▶ _Exercise A_
Use the white pine text to answer these short questions.
(i) In which state does the writer live now?
(ii) What spacing was used for the pine planting in North Carolina?
(iii) In what year was the natural stand on the family land regenerated with a shelterwood?
▶ _Exercise B_
List every U.S. state that the white pine text names, whether in full or by abbreviation, giving each state once.
▶ _Exercise C_
Decide whether each statement below agrees with the white pine text, answering yes or no and quoting the words that decide it.
(i) The seedlings used in North Carolina were treated for Pales weevil.
(ii) The planting on the family land in Massachusetts took place in 1990.
(iii) The writer marked several shelterwoods in North Carolina.
-- Selected passage follows --
I live in Indiana now, but I did live and work in northwest North Carolina for a while.

I don't plant white pine or try to regenerate it any more, but that is because it isn't a species native to my region. I did plant a lot of white pine in the mountains of NC, and my family land in Massachusetts has had some planting on it.

Yes, I would be more likely to plant white pine if I knew it was once part of the forests I was managing.

I've had good success with the pine planting I did in North Carolina. We tried not to plant it at an elevation that was low enough for another species. Which meant if we were below 2,400 feet (roughly) in elevation we'd plant shortleaf, below 1,500 feet loblolly would be considered. All of the planting happened in clearcuts. We used a spacing of 12 x 12 feet for 302 trees per acre. The reason for the wide spacing was sites were often steep, there wasn't a good pine pulpwood market, and mid rotation thinning wouldn't be an option. The seedlings we used were treated for Pales weevil and 1.5 generation improved. The planting on my family land in MA was done in 1996. It has been OK, but not great. The seedlings came from the State of NY and I don't know anything else about them. There is a lot of weevil damage in them and they were planted in a reclaimed gravel pit--so nutrients are a bit limiting.

There is a natural stand on the family land which was regenerated with a shelterwood in 1983 and it seems to have worked well. Little to no weevil damage, abundant regen, and the residual trees fared well. I only marked one shelterwood in NC and wasn't around long enough to see the results.
The larger the island of knowledge; the longer the coast of mystery.
-- Selected passage concluded --
-- Data shown follows --
r2SCAN with HSE06 band edges predicts that largely disordered LuMo on amorphous HfO2 (remark: a learned potential made the glass; doubtful) has a Schottky barrier height for holes of 4.48 eV.

r2SCAN+rVV10 gives TiAl(101) on ZnO(11−20) (wurtzite structure) (remark: this method failed its lab check) a work of separation W<sub>sep</sub> of 2.28 J m⁻², a work of adhesion (capped at twice the metal surface energy) of 2.28 J m⁻² and a wetting angle θ of 84 °.

r2SCAN meta-GGA predicts that a largely disordered PbSc/Al<sub>2</sub>O<sub>3</sub> gate stack, with 4.5 interfacial O atoms per nm² (remark: a learned potential made the glass) has a Φ<sub>m</sub>,vac (separated metal slab) of 3.830 eV.

r2SCAN meta-GGA gives Ge on (001)-oriented Si<sub>0.25</sub>Ge<sub>0.75</sub> with Sn occupying Ge or Si lattice sites at the interface (1.59 x 10^14 cm^-2) (remark: the alloy is an ordered stand-in) an E<sub>seg</sub> (relative to bulk Si<sub>0.25</sub>Ge<sub>0.75</sub>) of -0.02 eV, a segregation energy from bulk Ge of -0.01 eV, an energy of transfer from bulk Si<sub>0.25</sub>Ge<sub>0.75</sub> to bulk germanium of -0.01 eV and a band offset shift (Ge − Si<sub>0.25</sub>Ge<sub>0.75</sub>) of 0.00 eV.

dielectric-dependent PBE0 predicts that amorphous Dy0.9Al0.1O1.5 on GaN (remark: a learned potential made the glass; 4f levels left out) has a calculated insulator band gap of 5.595 eV.

r2SCAN meta-GGA gives a Mo<sub>3</sub>Ag/Al<sub>2</sub>O<sub>3</sub> gate stack (remark: a learned potential made the glass; this method failed a lab check: effective work function on HfO₂) a Φ<sub>m</sub>,eff of 3.988 eV.

HSE06 with spin–orbit coupling predicts that the Zn0.5625Mg0.4375S0.3125Se0.6875–AlSb0.3125P0.6875 heterointerface on a (110) AlSb0.3125P0.6875 substrate (remark: this method failed a lab check: barrier for electrons) has a conduction band lineup (AlSb0.3125P0.6875 measured from Zn0.5625Mg0.4375S0.3125Se0.6875) of -0.127 eV.

HSE06 with spin–orbit coupling gives the InSb<sub>0.375</sub>As<sub>0.625</sub>–GaSb heterointerface on a (001) GaSb substrate (remark: a layer has next to no gap) a conduction band lineup (GaSb measured from InSb0.375As0.625) of 0.735 eV, a valence band lineup (InSb0.375As0.625 measured from GaSb) of -0.167 eV, a calculated E<sub>g</sub>(InSb0.375As0.625) of 0.022 eV and a calculated E<sub>g</sub>(GaSb) of 0.589 eV.

r2SCAN+rVV10 with HSE06 band edges predicts that NiAl (110)/HfO<sub>2</sub> (110) (polar orthorhombic hafnia type) has a Schottky barrier height for electrons of 2.29 eV.

r2SCAN meta-GGA gives a largely disordered Be<sub>3</sub>Nb/HfO<sub>2</sub> gate stack, with 2 interfacial O atoms per nm² (remark: a learned potential made the glass) a Φ<sub>m</sub>,vac (separated metal slab) of 4.185 eV and a W<sub>sep</sub> (unrelaxed) of 3.196 J m⁻².

r2SCAN meta-GGA gives germanium impurity on the Si site at a graded Si(111)/SiO<sub>2</sub> interface (0.49 x 10^14 cm^-2) (remark: an idealized interface; this method failed its lab check) a segregation energy from bulk Si of -0.04 eV and an upward shift of the SiO<sub>2</sub> band edges relative to silicon caused by the dopant of -0.01 eV.

r2SCAN+rVV10 gives the zinc-blende BN (110)/WN (0001) interface (remark: this method missed its lab check) an out-of-plane optical permittivity ε<sub>∞</sub>,⊥ of the film of 4.47.

r2SCAN with HSE06 band edges predicts that the ScIn<sub>3</sub>/ZnTe (001) metal-semiconductor junction (remark: this method failed its lab check) has a Schottky barrier height for electrons of 0.66 eV and a Schottky barrier height for holes of 1.30 eV.

r2SCAN meta-GGA gives a Co<sub>3</sub>Mn/ZrO<sub>2</sub> gate stack (remark: a learned potential made the glass) a Φ<sub>m</sub>,vac (separated metal slab) of 4.202 eV and a W<sub>sep</sub> (unrelaxed) of 2.153 J m⁻².

r2SCAN+rVV10 with HSE06 band edges predicts that the IrO<sub>2</sub> (110)/ML ZrS<sub>2</sub> contact (remark: this method failed a lab check: a barrier's change between two contacts, against spectra) has a Schottky barrier height for electrons of 0.853 eV and a Schottky barrier height for holes of 1.133 eV.

r2SCAN+rVV10 with HSE06 band edges gives I-42m Ag2BaGeS4(100) on R-3m TlSbTe2(0001) a valence band lineup (Ag<sub>2</sub>BaGeS<sub>4</sub> measured from TlSbTe<sub>2</sub>) of -1.11 eV.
-- Data shown concluded --
▶ _Exercise answer A_
(i) Indiana
(ii) 12 x 12 feet
(iii) 1983

▶ _Exercise answer B_
Indiana
North Carolina
Massachusetts
New York

▶ _Exercise answer C_
(i) Yes: "The seedlings we used were treated for Pales weevil"
(ii) No: "The planting on my family land in MA was done in 1996."
(iii) No: "I only marked one shelterwood in NC"